Document Type : Original Research

Authors
1 Tarbiat Modares University
2 Dept. of Civil and Environmental Eng., Tarbiat Modares University, Tehran
Abstract
The number of scrap tires is increasing rapidly in both developed and developing countries due to the steady rise in the number of vehicles. Scrap tires accumulation in the environment causes several social, economical and environmental issues all around the world. Recent studies showed that this material can be considered as an alternative for some conventional materials in construction industries. Scrap tires are used as a whole or in processed pieces in geotechnical engineering to help reducing the disposal effects and improve mechanical characteristics of soils. It is becoming quite common to mix soils and processed rubber particles in different civil and geotechnical constructions like lightweight backfill, road subbase, embankment fills, slopes, asphalt construction, sound barriers, rail construction and foundation reinforcement. However, the employment of these mixtures in real scale projects requires a better understanding of the mechanical performance of the mixtures.

The mechanical response of sand-rubber mixtures, initial fabric skeleton and interaction mechanism between constituents depend on several factors such as volume proportions of the mixtures, confinement stress and size ratio between constituent’s grains. The idea of mixing sand and rubber particles with the same particle size distribution was employed in this study to minimize size contrast effect between the grains. Therefore, the mechanical behavior of the mixtures is only based on the volume proportions of the mixtures and internal mechanism between sand and rubber particles. To do so, drained triaxial compression and extension tests were conducted in conventional triaxial apparatus on sand-rubber mixtures. The triaxial samples were made using moist tamping method in three successive layers to avoid high segregation between rubber and sand particles.

The effect of rubber particles was significant on drained mechanical response of sand-rubber mixtures. Peak strength reduction followed by axial strain increase corresponding to the peak strength were observed by increasing the rubber fractions of the mixtures.
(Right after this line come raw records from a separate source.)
First-principles data

| Compound | Case | Theory | Remark | Result |
|---|---|---|---|---|
| Si(100)-(2×1), with one H on each dimer atom | reaction SiHCl3 → SiHCl2* + Cl* (opening one of the surface's Si-Si bonds), 1.18 nm² cell | rev-vdW-DF2//r2SCAN+rVV10 | not checked against measurements | ΔE_r for forming the adsorbed products from the non-interacting reactants -0.06 eV |
| gas-phase reaction WCl5 + SiH(NH2)3 → WHCl4 + SiCl(NH2)3 | second reactant: a molecular model of a hydride on nitride; surface modeled: silicon nitride | transition-state theory with Eckart tunneling on ωB97M-V//ωB97X-D3(BJ) | not checked against measurements; another of the model's groups binds in the highest saddle, which may lie too low; overstated, as the saddle lies below the reactants; strong spin-orbit coupling is left out | log10 per-collision reaction probability (HPL, 100 °C) -8.3; log10 per-collision reaction probability (HPL, 200 °C) -8.1; log10 per-collision reaction probability (HPL, 300 °C) -7.9; log10 per-collision reaction probability (HPL, 400 °C) -7.8 |
| Ce-doped polar orthorhombic Hf0.5Zr0.5O2 (Pca2₁) with Ce on 6.25% of cation sites | (001) film at -1% biaxial strain, one quasi-random Hf15Zr15Ce2O64 cell | DFT (PBEsol) | not checked against measurements | mean static dielectric constant at fixed strain 24.6; static dielectric constant normal to the film at fixed strain 26.0; mean high-frequency relative permittivity 5.50; low-frequency dielectric constant along [100], the long axis, at constant strain 21.5; ε_22(0), electronic plus ionic, at fixed strain 26.3; static dielectric constant parallel to the polarization axis c at constant strain 26.0 |
| reaction of H3O⁺(aq) with the SiO2 model cluster Si(OH)3-OSi(OH)3 that hydrolyzes the Si–O bond | 4 further explicit waters, etchant at 1 mol/L, associative path | LC-ωPBE-D3(BJ)/SMD//B3LYP-D4 | this method missed its lab check; in ωB97M-V/SMD it lies below a neighboring minimum, so is no barrier from that side; probably too high, as the hydronium must stay beside the bond | relative Gibbs energy of TS2 (hydrogen transfer, 25 °C, separated reactants as zero) 71.5 kJ mol⁻¹ |
| a-SiO2 terminated by OH at an areal density of 4.1 nm⁻² | band of the bend of OH bonded to Si (mixed with the Si-O stretch of OH bonded to Si; motion of the slab's own bonds; the 2nd highest in wavenumber of 4 such; one mode per cell) at the reacting site before the step O-H* + Hf(NEtMe)4 → O-Hf(NEtMe)3* + HNEtMe, 1.5 nm² cell | r2SCAN+rVV10 | such values missed their lab check in r2SCAN+rVV10; one small patch, and a learned potential made the glass | harmonic frequency 1063 cm-1 |
| hexagonal boron nitride | Ir_{B} center | DD-RSH-CAM | - | closest iridium–nitrogen distance, charge state -1 1.97 Å; Ir dopant offset from the lattice site at q = -1 1.29 Å; closest iridium–nitrogen distance, charge state -2 1.97 Å; Ir dopant offset from the lattice site at q = -2 1.00 Å; closest iridium–nitrogen distance, charge state -3 2.05 Å; Ir dopant offset from the lattice site at q = -3 1.03 Å |
| the aqueous equilibrium [Cu(C3H4N2)(H2O)4]²⁺ + C3H4N2 ⇌ [Cu(C3H4N2)2(H2O)4]²⁺ | ligand, in any protonation state: imidazole | ωB97M-V/C-PCM//B3LYP-D4 with no outer waters | the same calculation in ωB97M-V/SMD missed its lab check | log10 of the stability constant at 25 °C 7.3 |
| diffusive transport of hydrogen along the Σ3[1-10](112) symmetric tilt GB in rhodium (fcc) | - | RPBE | the same calculation in r2SCAN missed its lab check | diffusion barrier of interstitial H along [1-10] 0.06 eV; diffusion barrier of interstitial H along [11-1] 0.57 eV |
| interstitial H at the coincidence interface of B20 CoSi(001) with TiN(001) | one solute atom per 0.77 nm², matched at 4:9 surface cells, rotated by 0°, TiN strained by -2.4% and -2.4% | RPBE | the same calculation in r2SCAN missed its lab check; an idealized interface, with no sites tried inside the TiN; the interface was relaxed in a higher electronic state; the host has moments that may be an artifact | free-surface minus interface segregation energy per solute atom (Rice-Wang, negative = embrittling), with the solute on the TiN fracture surface 0.09 eV |
| Si0.5Ge0.5(100), with OH on each dimer's Si and H on its Ge, on alternate sides of the row | etch step (*Ge)(*GeH)(*Si)Si(OH) + HF(g) + HF(g) → (*GeH)(*Si)SiF(OH) + *GeH + HF(g) (HF breaking the Si-Ge back bond, with a second HF as the proton's relay), at the Si that starts bonded to O at 1.66, Si at 2.36, Ge at 2.39 and Ge at 2.47 Å, whose 2.39 Å bond breaks, 1.22 nm² cell | r2SCAN+rVV10 | one random arrangement of the alloy | length of the newly formed Si–F bond in the product 1.61 Å; length of the newly formed Ge–H bond in the product 1.53 Å |
| reaction HOBr(g) → BrO(g) + H(g) | - | ωB97M-V//ωB97X-D3(BJ) | not checked against measurements | bond cleavage energy at 0 K 4.10 eV |
| C2H2* dissociation to 2 CH* on Ir(111) pre-covered with 15.5 Zn atoms/nm² | 1.03 nm² cell | harmonic transition-state theory on optB88-vdW//rev-vdW-DF2 | the same calculation in rev-vdW-DF2 missed its lab check on clean surfaces' barriers; the saddle has no imaginary mode on a rigid slab | log10(k_f/s⁻¹) at 200 °C -9.8; log10(k_f/s⁻¹) at 300 °C -5.8; log10(k_f/s⁻¹) at 400 °C -3.0; log10 of the site-normalized backward rate constant in s⁻¹ at unit coverages, 300 °C 9.5; log10 of the reaction probability per gas-surface collision at 300 °C -16.6 |
| bare Co(0001) | reaction [C6H5N]H* + Hf(NMe2)4 → [C6H5N]Hf(NMe2)3* + HNMe2 (Hf(NMe2)4 = tetrakis(dimethylamido)hafnium) at a full inhibitor layer of aniline (bound by aniline → C6H6N* + ½ H2; 2.0 per nm²), 1.47 nm² cell | optB88-vdW//r2SCAN+rVV10 | not checked against measurements; an unconfirmed saddle | saddle-point energy relative to the isolated reactants -0.43 eV; E_TS − E_IS, with the adsorbed state as initial state (IS) 0.86 eV |
| freestanding HfO2 membrane with (101) faces and 2 cation layers, derived from the tetragonal P42/nmc polymorph | indexed on a 3.6 × 3.6 × 5.2 Å cell, with 4 H2O taken up on each face per 45 Å² cell | HSE06 on r2SCAN+rVV10 geometries | not checked against measurements; it may have no barrier to the lower form; sensitive to the arrangement of H; only metastable; the k-mesh can miss a band edge | ionisation potential averaged over the two faces 6.66 eV; electron affinity χ (two-surface average) 1.02 eV; calculated E_g (counting any surface states) 5.64 eV |
| gaseous FeCl3⁻ | quintet, anion of: iron trichloride | ωB97X-D3(BJ) | - | zero-point vibrational energy (ZPVE) 0.083 eV |
| (01-12) InF3 | reaction In* + 3 F* + HCOOH(g) → In vacancy + InF2(HCOO)(g) + HF(g) at a top In atom (originally bonded to 6 F), 1.17 nm² cell | r2SCAN+rVV10 | this method missed its lab check on which materials etch | overall reaction energy per atom removed 4.44 eV |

Consequently the initial elastic modulus of sand-rubber mixtures reduces by increasing the rubber proportions of the mixtures. The contribution of volume proportions of the rubber particles inside the mixtures was found to be significant on the deformation behavior of the mixtures. The volumetric response of sand-rubber mixtures shows that increasing the rubber proportions of the mixtures increases the compressibility tendency of the mixtures which reduces the dilatancy of the mixtures. The angle of friction and intercept cohesion reduces and increases by increasing the rubber fractions of sand-rubber mixtures which are consistent with what have been observed by the previous investigations in the literature. The critical state line parameters of the mixtures were highly dependent on rubber proportions of the mixtures as the slope of critical state line increases by increasing the rubber fraction of the mixtures. The radial strain of the mixtures decreases by increasing the rubber proportions of the mixtures which could be the effect of replacing sand particles by rubber particles in force chains. In general, the mechanical response of sand-rubber mixtures was mostly controlled by sand particles where FR ≤ 20% and by rubber particles where FR > 30%.